Avalanches and extreme value statistics of a moving contact line

Avalanche dynamics is widely observed in various out-of-equilibrium disordered systems, ranging from the seismic activities of tectonic plates to the plastic deformation of crystalline materials and the proceeding of a domain wall in the ferromagnets. Among the systems that exhibit avalanche behaviors, the moving contact line (CL) between a liquid interface and a solid substrate, which is often pinned by the physical roughness and/or chemical inhomogeneity on the solid surface, is an ideal system for the study of the avalanche dynamics.
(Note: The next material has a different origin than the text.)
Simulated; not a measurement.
{"formula": "Y4AuPSe2", "space_group": "P2/m", "property": "optical response and colour of a metal", "method": {"name": "r²SCAN", "program": "dft", "known_error": "In our tests on 21 metals, its reflectance near 633 nm missed the measured one by 4 percentage points in the median, but by 19 to 28 in copper, TiN and AuAl₂, and in an earlier test by 38 in VN."}, "notes": ["The spectrum is that of independent particles, without local fields or spin–orbit coupling. The free electrons' damping isn't calculated, but taken as 0.1 eV. The transitions between bands are smeared by 0.1 eV, and their lifetimes, which would smooth peaks and dips, are left out.", "A reflectance is a flat surface's at normal incidence, and the colour is that of its mirror reflection in daylight. They and ε are means over polarisations. The film is free-standing and has that mean ε, and the sunlight is AM1.5G. The sphere is far smaller than the wavelength, and a value for a range is a mean over photon energy. The dip is the lowest clear local minimum from 390 to 750 nm, and its place is only rough.", "The lowest plasmon is taken as the first energy at which ε₁ rises through zero with an ε₂ under 2, or under 5 if that zero is sharp. The strongest peak of energy loss can lie far higher. Over 8 eV ε₁ often grazes zero, so the plasmon can be many eV wide, and another zero could have counted. Its energy hasn't been tested against measurement."], "values": {"unscreened_plasma_energy_of_free_electrons_eV": 2.71, "least_unscreened_plasma_energy_over_polarisations_eV": 2.4, "polarisation_of_plasmon_and_onset": "in the direction in which the crystal conducts best", "lowest_plasmon_eV": 15.73, "interband_onset_eV": null, "reflectance_percent": {"450 nm": 29, "550 nm": 26, "633 nm": 26, "650 nm": 28}, "permittivity_at_633_nm": {"ε1": 1.9, "ε2": 5.0}, "dip_in_reflectance": {"wavelength_nm": 580, "reflectance_percent": 24}, "interband_ε2": {"0.5 eV": 47, "0.75 eV": 35, "1 eV": 18, "1.25 eV": 10, "1.5 eV": 8.0, "2 eV": 4.9, "3 eV": 7.2, "5 eV": 7.6}, "colour_CIELAB": {"L*": 58, "a*": 1, "b*": -5, "C*": 5}, "sunlight_absorbed_by_an_opaque_piece_percent": 57, "daylight_through_a_10_nm_film_percent": 57, "width_of_hyperbolic_range_eV": 0.0, "absorption_of_a_small_sphere_in_water_um2_per_um3": {"400 to 700 nm": 18, "700 to 1350 nm": 14}, "mean_interband_ε2_from_800_to_2500_nm": 22}, "structure": {"cell": {"a": 7.142, "b": 4.025, "c": 7.128, "beta": 108.63}, "sites": [["Y", "2m", 0.2357, 0, 0.7379], ["Y", "2n", 0.2423, 0.5, 0.2536], ["Au", "1a", 0, 0, 0], ["P", "1f", 0, 0.5, 0.5], ["Se", "1e", 0.5, 0.5, 0], ["Se", "1g", 0.5, 0, 0.5]], "relaxed_in": "r²SCAN", "starting_structure": "a calculated one from the Alexandria database"}, "ground_state": {"method": "r²SCAN", "program": "dft", "energy_above_hull_meV_per_atom": 69, "magnetic_order": "none"}, "notes_on_the_results": {"notes": ["The free electrons' plasma energy is 2.71 eV (2.9 at 15° from a, 2.8 at 33° from c and 2.4 along b). The plasmon is given for light polarised in the direction in which the crystal conducts best. That polarisation's ε₁ first rises through zero at 1.70 eV, but with an ε₂ of 6.1 that is too damped to count as a plasmon. The lowest zero that is sharp, or has little loss, is the plasmon at 15.73 eV.", "Up to 8 eV, the mean ε₂ of the transitions between bands has local peaks of 7.2 at 3.0 eV and 8.7 at 5.5 eV. For light polarised in the direction in which the crystal conducts best, the ε₂ of the transitions between bands is already over 1 at 0.3 eV, the lowest energy that is looked at, so no onset is given. A clear window, in which it stays under 1 just above the plasmon, is looked for only where the plasmon lies under 5 eV.", "At 633 nm, depending on the polarisation, the reflectance runs from 25 to 27%, a contrast of 3 points by the unrounded values.", "Between 0.5 and 5 eV, a small sphere of it in water absorbs with its most prominent peak at 1.83 eV, where its cross-section for each volume is 24 μm² per μm³ and ε is −2.2 + 5.1i for the polarisation that absorbs most. By 5 eV that cross-section has risen further, to 37. The sphere's plasmon needs ε₁ near −3.5 and a small ε₂.", "From 5.72 eV to 7.10 eV, ε₁ is negative for one polarisation and positive for another, and that is the widest of several such stretches. But to count as hyperbolic it has to be larger in size than ε₂ in both, and no such range is 0.05 eV wide. Within that stretch it comes nearest at 6.74 eV, where ε is −1.1 + 7.4i at 6° from c and 1.1 + 7.3i nearly perpendicular to the bc plane."]}, "run_times": {"this_property": ["r²SCAN single point with independent-particle optics (8 atoms, 324 k-points, 126 bands, k·p interpolation between the k-points): 2.2 min on 4 vCPUs (AMD EPYC)."]}}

misses being stable by 0.38 eV where it comes nearest. In that state, with one unpaired electron and 71% of the atoms' spin on one Se and one Cl, it has 2 Zn at 2.25 to 2.60 Å and 1 Se at 2.62 Å, and one Se atom has moved 1.0 Å away from it.", "HSE06 often makes so wide a gap too narrow, by a few tenths of an eV or, in the widest, by over 2 eV, so levels may lie further from one edge or both than is given, and one just inside the true gap may be missed.", "Each charge's spin was chosen at a k-point that splits degenerate levels, and in PBEsol unless another came close there, so a higher one may be the true one."], "on DD-RSH-CAM": ["Our DFT code then relaxed the perfect cell and four of the defect's structures in DD-RSH-CAM, on the same lattice. The perfect cell's atoms hardly moved. The valence-band top is the perfect cell's highest level, moved by DD-RSH-CAM's step from its k-point to the true top, and the gap of 3.1 eV is DD-RSH-CAM's by our DFT code. DD-RSH-CAM's share of exact exchange falls from 100% at short range to 16% at long range, which is the inverse of the crystal's electronic permittivity, and is half way between at 0.4 Å.", "At each structure's end our DFT code searched for a lower electronic state, with the net spin free. The atoms were held in that search, so it can miss a state that is lower only once they have moved. For the states that count it found none more than 0.03 eV lower.", "With r²SCAN, VASP also relaxed the states that are stable or nearly so in a larger supercell, of 128 atoms whose images lie 16.0 Å apart, and corrected them likewise. That changed their energies by +0.24 eV at +1, +0.07 eV at 0 and −0.14 eV at −1. DD-RSH-CAM wasn't run in that cell, and its energies at those charges are given the same changes. A still larger cell might move a level by up to as much again, either way. Any other charge takes the change of the nearest one that was repeated without a trapped carrier. Where its own electron is spread and not trapped, that state takes the change of the one without it.", "As the Fermi level rises through the gap, the defect's charge goes from +1 to −1. (+1/−1) lies 1.59 eV above the valence-band top and 1.49 eV below the conduction-band bottom. It takes more than one electron at once (negative U), and there the charge 0 lies 0.43 eV higher.", "Counting from the valence-band top, the study from r²SCAN's energies, in HSE06's gap of 2.4 eV, has (+1/−1) at 1.31 eV. That puts (+1/−1) 1.11 eV below HSE06's conduction-band bottom.", "At a charge of −1, it has 4 Zn at 2.41 to 2.43 Å. At a charge of +1, it has 1 Se at 2.29 Å and 1 Zn at 2.31 Å, and one Se atom has moved 0.9 Å away from it.", "The defect's own relaxation in DD-RSH-CAM gained 0.03 eV at +1, 0.01 eV at 0 and 0.01 eV at −1.", "The following capture's numbers are only for information, and aren't settled, since one of its two states isn't counted as stable. At a charge of 0 the defect can capture an electron from the conduction-band bottom, which frees 1.92 eV. The atoms then move, by 13.7 amu^½ Å in mass-weighted distance, and give 1.85 eV to phonons, so the emission peaks at 0.07 eV. Of that relaxation, 0.14 eV is the correction for the cell's size, mostly for the ions' polarisation beyond it. The motion and its forces are only those within the cell. By the forces that set off that motion, the phonons' mean energy is 19 meV, and so the Huang–Rhys factor is 96. That makes the band 0.44 eV wide at half its height in the cold, and 0.74 eV at 300 K. The two states' parabolas cross 0.00 eV up, which is the classical barrier to capture without light. Any error in DD-RSH-CAM's gap passes into these energies. This capture is at the level (0/−1), 1.16 eV above the valence-band top and 1.92 eV below the conduction-band bottom. That isn't among the levels above, since the state at a charge of 0 misses being stable by 0.43 eV where it comes nearest. In that state, with one unpaired electron and 52% of the atoms' spin on one Se, it has 2 Zn at 2.25 to 2.59 Å and 1 Se at 2.61 Å, and one Se atom has moved 1.0 Å away from it.", "Each charge's spin was chosen at a k-point that splits degenerate levels, and in PBEsol unless another came close there, so a higher one may be the true one."]}, "run_times": ["HSE06 single point, with a search for lower states, in our DFT code (54 atoms): 13 s on one H200.", "HSE06 relaxation, with a search for lower states, in our DFT code (54 atoms): 11 s on one H200.", "HSE06 band edges of the host in our DFT code (2 atoms): 9 s on 16 vCPUs (Intel Xeon).", "HSE06 relaxation, with a search for lower states, in our DFT code, 5 runs (55 atoms): 344 to 1,228 s each on 8 vCPUs (AMD EPYC, Intel Xeon).", "DD-RSH-CAM single point, with a search for lower states, in our DFT code (54 atoms): 21 s on one H200.", "DD-RSH-CAM relaxation, with a search for lower states, in our DFT code (54 atoms): 12 s on one H200.", "DD-RSH-CAM band edges of the host in our DFT code (2 atoms): 11 s on 16 vCPUs (Intel Xeon).", "DD-RSH-CAM relaxation, with a search for lower states, in our DFT code, 5 runs (55 atoms): 550 to 2,209 s each on 8 vCPUs (AMD EPYC, Intel Xeon).", "HSE06 single point, with a search for lower states, in our DFT code (55 atoms): 114 s on 8 vCPUs (AMD EPYC).", "DD-RSH-CAM single point, with a search for lower states, in our DFT code (55 atoms): 615 s on 8 vCPUs (Intel Xeon).", "HSE06 single point of a reference in our DFT code (2 atoms): 5 s on 8 vCPUs (AMD EPYC).", "r²SCAN single point, with a search for lower states, in our DFT code, 3 runs (54 to 55 atoms): 35 to 41 s each on 8 vCPUs (AMD EPYC).", "r²SCAN single point of a reference in our DFT code (2 atoms): 7 s on 8 vCPUs (Intel Xeon).", "G₀W₀ of the host in our DFT code (2 atoms): 6 s on 16 vCPUs (AMD EPYC).", "G₀W₀ of a doped supercell in our DFT code, 2 runs (55 atoms): 251 to 1,647 s each on 16 vCPUs (Intel Xeon)."]}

In this talk, we present our recent experimental efforts in developing a mesoscale “long needle” AFM (atomic force microscope) to study the stick-slip dynamics of a moving three-phase contact line [1]. From a large volume of individual avalanche events collected over a wide range of sampling rates and long durations, we established, for the first time, three statistical laws of the avalanche dynamics at the critical state in the forms of the probability density functions (PDFs) of the slip length Dz_slip, the maximal force F_c needed to trigger the avalanches and the local force gradient k' of the pinning force field. This work bridges the gap between the microscopic behavior of individual depinning events and the macroscopic laws of contact angle hysteresis. It thus represents a breakthrough in our understanding of the avalanche dynamics of a moving CL.